> [WHAT YOU HAVE TO DO] According to the code reference on the recurrent memory module, what type does the function llama_memory_recurrent::seq_rm return?

> [EXTRACT]

Use this module as the memory backend for non-transformer architectures (Mamba, RWKV, Jamba hybrid layers). Without this component, recurrent/SSM models cannot maintain their hidden states across inference steps.

Code Reference

Source Location

Signature

llama_memory_recurrent::llama_memory_recurrent(
    const llama_model & model,
    ggml_type type_r, ggml_type type_s,
    bool offload, uint32_t mem_size, uint32_t n_seq_max,
    const layer_filter_cb & filter);

// Sequence operations
void llama_memory_recurrent::clear(bool data);
bool llama_memory_recurrent::seq_rm(llama_seq_id seq_id, llama_pos p0, llama_pos p1);
void llama_memory_recurrent::seq_cp(llama_seq_id seq_id_src, llama_seq_id seq_id_dst, llama_pos p0, llama_pos p1);
void llama_memory_recurrent::seq_keep(llama_seq_id seq_id);
void llama_memory_recurrent::seq_add(llama_seq_id seq_id, llama_pos p0, llama_pos p1, llama_pos delta);
void llama_memory_recurrent::seq_div(llama_seq_id seq_id, llama_pos p0, llama_pos p1, int d);

// State persistence
void llama_memory_recurrent::state_write(/* ... */);
void llama_memory_recurrent::state_read(/* ... */);

Import

#include "llama-memory-recurrent.h"
#include "llama-impl.h"
#include "llama-io.h"
#include "llama-batch.h"
#include "llama-model.h"

> [DATA EXTRACTS]
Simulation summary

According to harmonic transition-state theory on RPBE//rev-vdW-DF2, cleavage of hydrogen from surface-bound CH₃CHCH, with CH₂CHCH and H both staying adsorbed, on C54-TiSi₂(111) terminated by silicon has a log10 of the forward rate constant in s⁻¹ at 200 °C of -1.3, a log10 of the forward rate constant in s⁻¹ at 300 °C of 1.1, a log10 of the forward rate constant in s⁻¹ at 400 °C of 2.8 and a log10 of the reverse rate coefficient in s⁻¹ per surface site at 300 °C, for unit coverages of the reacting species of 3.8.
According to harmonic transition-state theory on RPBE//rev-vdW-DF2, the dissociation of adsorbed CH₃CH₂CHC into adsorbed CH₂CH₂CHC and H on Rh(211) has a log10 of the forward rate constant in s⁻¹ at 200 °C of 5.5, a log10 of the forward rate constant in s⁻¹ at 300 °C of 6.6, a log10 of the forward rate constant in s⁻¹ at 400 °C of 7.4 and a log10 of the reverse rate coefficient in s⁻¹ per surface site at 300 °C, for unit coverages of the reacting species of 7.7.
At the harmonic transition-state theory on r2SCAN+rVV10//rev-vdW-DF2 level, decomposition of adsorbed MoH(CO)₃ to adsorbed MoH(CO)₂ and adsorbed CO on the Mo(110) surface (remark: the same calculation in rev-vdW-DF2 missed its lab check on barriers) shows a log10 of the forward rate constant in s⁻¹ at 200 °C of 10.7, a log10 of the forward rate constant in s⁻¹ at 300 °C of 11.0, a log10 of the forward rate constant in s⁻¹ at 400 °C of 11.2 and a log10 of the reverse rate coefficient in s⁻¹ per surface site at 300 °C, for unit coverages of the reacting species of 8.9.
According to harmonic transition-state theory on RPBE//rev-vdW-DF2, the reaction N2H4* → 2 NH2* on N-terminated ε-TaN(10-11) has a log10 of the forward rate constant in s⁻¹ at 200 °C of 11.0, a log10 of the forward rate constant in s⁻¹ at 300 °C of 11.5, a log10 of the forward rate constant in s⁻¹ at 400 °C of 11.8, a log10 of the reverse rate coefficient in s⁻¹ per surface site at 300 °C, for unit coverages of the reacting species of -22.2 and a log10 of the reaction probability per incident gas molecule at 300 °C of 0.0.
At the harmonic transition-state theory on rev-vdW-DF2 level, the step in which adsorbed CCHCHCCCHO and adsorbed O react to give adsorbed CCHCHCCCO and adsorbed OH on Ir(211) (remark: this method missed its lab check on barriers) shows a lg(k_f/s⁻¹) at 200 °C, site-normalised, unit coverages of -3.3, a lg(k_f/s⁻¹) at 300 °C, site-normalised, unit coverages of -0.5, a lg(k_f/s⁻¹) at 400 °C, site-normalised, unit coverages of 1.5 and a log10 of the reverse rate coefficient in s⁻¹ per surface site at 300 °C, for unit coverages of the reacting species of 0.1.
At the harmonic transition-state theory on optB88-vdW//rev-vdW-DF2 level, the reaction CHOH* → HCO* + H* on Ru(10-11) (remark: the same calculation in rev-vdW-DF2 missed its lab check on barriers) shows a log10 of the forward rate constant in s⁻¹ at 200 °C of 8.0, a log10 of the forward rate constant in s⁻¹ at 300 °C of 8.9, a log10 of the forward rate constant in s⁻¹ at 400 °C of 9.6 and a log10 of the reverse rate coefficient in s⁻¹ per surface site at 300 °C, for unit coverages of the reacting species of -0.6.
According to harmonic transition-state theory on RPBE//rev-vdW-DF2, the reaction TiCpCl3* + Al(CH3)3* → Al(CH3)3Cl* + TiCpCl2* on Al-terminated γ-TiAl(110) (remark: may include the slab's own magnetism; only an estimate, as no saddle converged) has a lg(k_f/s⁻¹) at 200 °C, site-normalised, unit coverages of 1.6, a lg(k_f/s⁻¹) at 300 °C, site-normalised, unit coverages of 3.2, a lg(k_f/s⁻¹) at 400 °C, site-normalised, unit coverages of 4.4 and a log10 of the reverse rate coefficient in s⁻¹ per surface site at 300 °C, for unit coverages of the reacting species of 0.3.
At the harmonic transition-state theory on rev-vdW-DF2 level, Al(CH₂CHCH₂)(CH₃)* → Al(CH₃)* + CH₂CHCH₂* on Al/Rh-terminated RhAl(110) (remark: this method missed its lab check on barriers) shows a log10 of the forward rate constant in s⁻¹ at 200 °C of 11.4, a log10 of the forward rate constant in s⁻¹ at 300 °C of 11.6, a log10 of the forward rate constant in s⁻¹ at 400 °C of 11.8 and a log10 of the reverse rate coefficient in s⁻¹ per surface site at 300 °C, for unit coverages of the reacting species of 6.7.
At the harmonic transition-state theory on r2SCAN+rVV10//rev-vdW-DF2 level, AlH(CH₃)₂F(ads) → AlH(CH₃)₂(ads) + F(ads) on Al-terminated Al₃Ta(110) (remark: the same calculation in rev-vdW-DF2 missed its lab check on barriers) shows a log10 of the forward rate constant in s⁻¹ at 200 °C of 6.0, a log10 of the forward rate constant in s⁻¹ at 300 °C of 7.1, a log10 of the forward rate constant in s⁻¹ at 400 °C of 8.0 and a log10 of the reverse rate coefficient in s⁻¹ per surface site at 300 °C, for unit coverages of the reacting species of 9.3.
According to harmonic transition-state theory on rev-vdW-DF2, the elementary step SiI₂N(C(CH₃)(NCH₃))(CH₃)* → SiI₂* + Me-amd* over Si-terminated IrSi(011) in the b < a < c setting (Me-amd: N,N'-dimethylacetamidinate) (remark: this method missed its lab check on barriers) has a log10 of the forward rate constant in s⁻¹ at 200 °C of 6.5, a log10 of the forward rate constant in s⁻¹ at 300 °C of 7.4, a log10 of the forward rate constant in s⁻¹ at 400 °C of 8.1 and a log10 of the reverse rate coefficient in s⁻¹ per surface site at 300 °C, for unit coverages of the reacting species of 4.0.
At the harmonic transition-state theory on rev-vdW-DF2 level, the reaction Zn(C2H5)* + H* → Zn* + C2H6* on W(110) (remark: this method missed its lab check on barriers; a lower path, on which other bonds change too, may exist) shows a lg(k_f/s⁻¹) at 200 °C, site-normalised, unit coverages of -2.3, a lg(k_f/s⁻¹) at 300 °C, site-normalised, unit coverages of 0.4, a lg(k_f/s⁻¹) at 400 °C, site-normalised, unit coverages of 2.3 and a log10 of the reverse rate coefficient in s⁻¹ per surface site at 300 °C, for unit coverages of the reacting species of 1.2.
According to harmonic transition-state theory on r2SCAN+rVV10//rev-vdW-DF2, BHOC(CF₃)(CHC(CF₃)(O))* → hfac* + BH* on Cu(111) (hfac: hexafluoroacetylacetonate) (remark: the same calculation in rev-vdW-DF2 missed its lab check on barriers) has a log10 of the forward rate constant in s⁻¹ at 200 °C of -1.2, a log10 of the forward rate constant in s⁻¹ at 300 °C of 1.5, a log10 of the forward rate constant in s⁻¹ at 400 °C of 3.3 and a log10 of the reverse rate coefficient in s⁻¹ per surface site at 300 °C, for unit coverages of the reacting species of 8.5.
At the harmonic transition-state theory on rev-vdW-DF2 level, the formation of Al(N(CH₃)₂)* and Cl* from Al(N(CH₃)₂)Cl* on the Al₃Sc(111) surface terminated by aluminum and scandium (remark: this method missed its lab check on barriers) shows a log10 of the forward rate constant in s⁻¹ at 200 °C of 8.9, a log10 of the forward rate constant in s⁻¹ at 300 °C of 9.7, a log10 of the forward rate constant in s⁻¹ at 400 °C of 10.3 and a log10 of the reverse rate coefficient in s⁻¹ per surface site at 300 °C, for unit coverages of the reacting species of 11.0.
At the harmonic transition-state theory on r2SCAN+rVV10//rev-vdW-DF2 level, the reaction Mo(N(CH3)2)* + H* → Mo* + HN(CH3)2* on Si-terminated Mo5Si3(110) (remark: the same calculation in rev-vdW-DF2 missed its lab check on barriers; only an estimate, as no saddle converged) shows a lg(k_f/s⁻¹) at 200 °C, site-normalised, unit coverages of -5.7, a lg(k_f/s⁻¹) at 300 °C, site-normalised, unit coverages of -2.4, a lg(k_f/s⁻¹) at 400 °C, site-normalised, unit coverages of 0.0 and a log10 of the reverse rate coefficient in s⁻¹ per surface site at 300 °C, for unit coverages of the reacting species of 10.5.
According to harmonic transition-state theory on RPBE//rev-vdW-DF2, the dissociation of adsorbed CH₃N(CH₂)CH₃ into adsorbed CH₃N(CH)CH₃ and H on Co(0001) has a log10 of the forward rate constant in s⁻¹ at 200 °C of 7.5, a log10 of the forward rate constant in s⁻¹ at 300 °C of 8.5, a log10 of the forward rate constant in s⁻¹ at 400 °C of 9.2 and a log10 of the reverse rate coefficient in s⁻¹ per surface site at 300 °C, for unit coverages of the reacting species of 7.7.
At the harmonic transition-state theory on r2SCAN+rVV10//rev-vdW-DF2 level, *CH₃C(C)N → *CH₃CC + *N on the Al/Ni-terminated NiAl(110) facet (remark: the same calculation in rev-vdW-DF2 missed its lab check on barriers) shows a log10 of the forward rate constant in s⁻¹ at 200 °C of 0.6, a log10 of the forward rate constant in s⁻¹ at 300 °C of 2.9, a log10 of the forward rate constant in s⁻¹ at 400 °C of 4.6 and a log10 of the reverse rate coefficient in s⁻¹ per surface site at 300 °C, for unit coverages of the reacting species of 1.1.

> [OUTPUT OF THE TASK] bool